* WHAT YOU SHOULD DO *
Report back every line below that carries the word "remark".

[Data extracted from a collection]
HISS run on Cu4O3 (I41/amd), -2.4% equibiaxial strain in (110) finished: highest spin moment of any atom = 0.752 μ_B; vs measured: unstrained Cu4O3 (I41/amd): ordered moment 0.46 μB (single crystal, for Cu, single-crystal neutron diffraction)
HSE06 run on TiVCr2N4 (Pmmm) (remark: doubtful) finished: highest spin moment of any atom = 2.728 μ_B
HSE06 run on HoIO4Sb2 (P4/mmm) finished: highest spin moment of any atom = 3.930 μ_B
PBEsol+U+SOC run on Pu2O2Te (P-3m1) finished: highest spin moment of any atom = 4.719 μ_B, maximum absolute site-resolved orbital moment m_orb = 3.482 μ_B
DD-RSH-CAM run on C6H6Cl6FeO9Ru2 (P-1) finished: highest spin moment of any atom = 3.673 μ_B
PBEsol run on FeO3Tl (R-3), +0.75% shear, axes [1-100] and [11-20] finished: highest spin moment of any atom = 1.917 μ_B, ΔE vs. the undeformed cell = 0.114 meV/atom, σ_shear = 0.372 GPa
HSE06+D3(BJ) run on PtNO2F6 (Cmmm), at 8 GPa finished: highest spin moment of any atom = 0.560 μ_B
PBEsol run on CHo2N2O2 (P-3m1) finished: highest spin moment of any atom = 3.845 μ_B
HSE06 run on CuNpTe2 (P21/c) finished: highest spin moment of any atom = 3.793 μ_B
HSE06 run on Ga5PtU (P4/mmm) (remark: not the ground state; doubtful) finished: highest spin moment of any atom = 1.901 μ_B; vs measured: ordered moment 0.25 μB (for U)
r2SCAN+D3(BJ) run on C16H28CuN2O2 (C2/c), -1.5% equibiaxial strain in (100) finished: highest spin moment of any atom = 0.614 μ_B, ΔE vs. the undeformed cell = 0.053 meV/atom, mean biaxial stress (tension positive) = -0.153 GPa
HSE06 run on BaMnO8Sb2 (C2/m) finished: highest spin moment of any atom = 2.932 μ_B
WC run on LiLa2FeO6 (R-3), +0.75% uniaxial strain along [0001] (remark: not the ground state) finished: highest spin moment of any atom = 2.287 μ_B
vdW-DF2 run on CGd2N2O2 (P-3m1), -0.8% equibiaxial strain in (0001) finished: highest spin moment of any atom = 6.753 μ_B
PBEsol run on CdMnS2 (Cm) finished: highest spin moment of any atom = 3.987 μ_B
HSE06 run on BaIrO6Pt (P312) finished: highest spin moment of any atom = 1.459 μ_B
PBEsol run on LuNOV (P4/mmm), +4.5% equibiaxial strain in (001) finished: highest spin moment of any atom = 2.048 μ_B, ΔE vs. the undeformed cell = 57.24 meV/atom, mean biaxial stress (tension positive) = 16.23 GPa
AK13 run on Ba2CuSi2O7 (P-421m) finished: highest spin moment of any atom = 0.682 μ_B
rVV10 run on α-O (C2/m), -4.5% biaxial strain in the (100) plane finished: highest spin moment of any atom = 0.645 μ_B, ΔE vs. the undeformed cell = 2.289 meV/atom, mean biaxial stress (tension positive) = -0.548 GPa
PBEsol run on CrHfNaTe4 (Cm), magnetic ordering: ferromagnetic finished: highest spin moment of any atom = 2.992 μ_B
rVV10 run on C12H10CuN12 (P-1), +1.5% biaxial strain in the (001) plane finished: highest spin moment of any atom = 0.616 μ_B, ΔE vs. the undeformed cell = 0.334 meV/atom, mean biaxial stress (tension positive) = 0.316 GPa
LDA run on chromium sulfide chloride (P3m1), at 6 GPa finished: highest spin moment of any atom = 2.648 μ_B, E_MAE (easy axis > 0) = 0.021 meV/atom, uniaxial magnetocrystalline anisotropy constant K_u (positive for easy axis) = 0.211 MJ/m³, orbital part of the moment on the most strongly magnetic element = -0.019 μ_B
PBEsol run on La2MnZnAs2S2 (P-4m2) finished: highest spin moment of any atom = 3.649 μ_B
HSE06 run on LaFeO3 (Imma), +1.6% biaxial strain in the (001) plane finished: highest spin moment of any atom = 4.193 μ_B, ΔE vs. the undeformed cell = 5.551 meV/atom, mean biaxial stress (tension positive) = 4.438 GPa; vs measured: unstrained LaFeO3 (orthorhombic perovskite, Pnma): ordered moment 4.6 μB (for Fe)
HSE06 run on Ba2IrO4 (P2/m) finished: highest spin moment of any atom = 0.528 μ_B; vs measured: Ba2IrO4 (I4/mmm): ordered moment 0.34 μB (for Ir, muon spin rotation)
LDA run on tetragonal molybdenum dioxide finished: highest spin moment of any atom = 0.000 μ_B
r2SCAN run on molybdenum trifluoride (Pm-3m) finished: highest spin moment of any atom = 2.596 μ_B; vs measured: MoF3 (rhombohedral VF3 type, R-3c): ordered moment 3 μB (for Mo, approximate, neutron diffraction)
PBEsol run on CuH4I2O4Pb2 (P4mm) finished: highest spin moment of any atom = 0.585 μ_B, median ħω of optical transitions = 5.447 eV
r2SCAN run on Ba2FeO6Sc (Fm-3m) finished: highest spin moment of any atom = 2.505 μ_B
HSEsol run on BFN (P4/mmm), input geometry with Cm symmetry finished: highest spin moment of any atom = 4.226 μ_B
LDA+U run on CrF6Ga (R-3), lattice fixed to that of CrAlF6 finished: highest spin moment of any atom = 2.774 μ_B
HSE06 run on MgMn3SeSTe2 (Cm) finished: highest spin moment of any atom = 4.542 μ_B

* ANSWER SECTION *
HSE06 run on TiVCr2N4 (Pmmm) (remark: doubtful) finished: highest spin moment of any atom = 2.728 μ_B
HSE06 run on Ga5PtU (P4/mmm) (remark: not the ground state; doubtful) finished: highest spin moment of any atom = 1.901 μ_B; vs measured: ordered moment 0.25 μB (for U)
WC run on LiLa2FeO6 (R-3), +0.75% uniaxial strain along [0001] (remark: not the ground state) finished: highest spin moment of any atom = 2.287 μ_B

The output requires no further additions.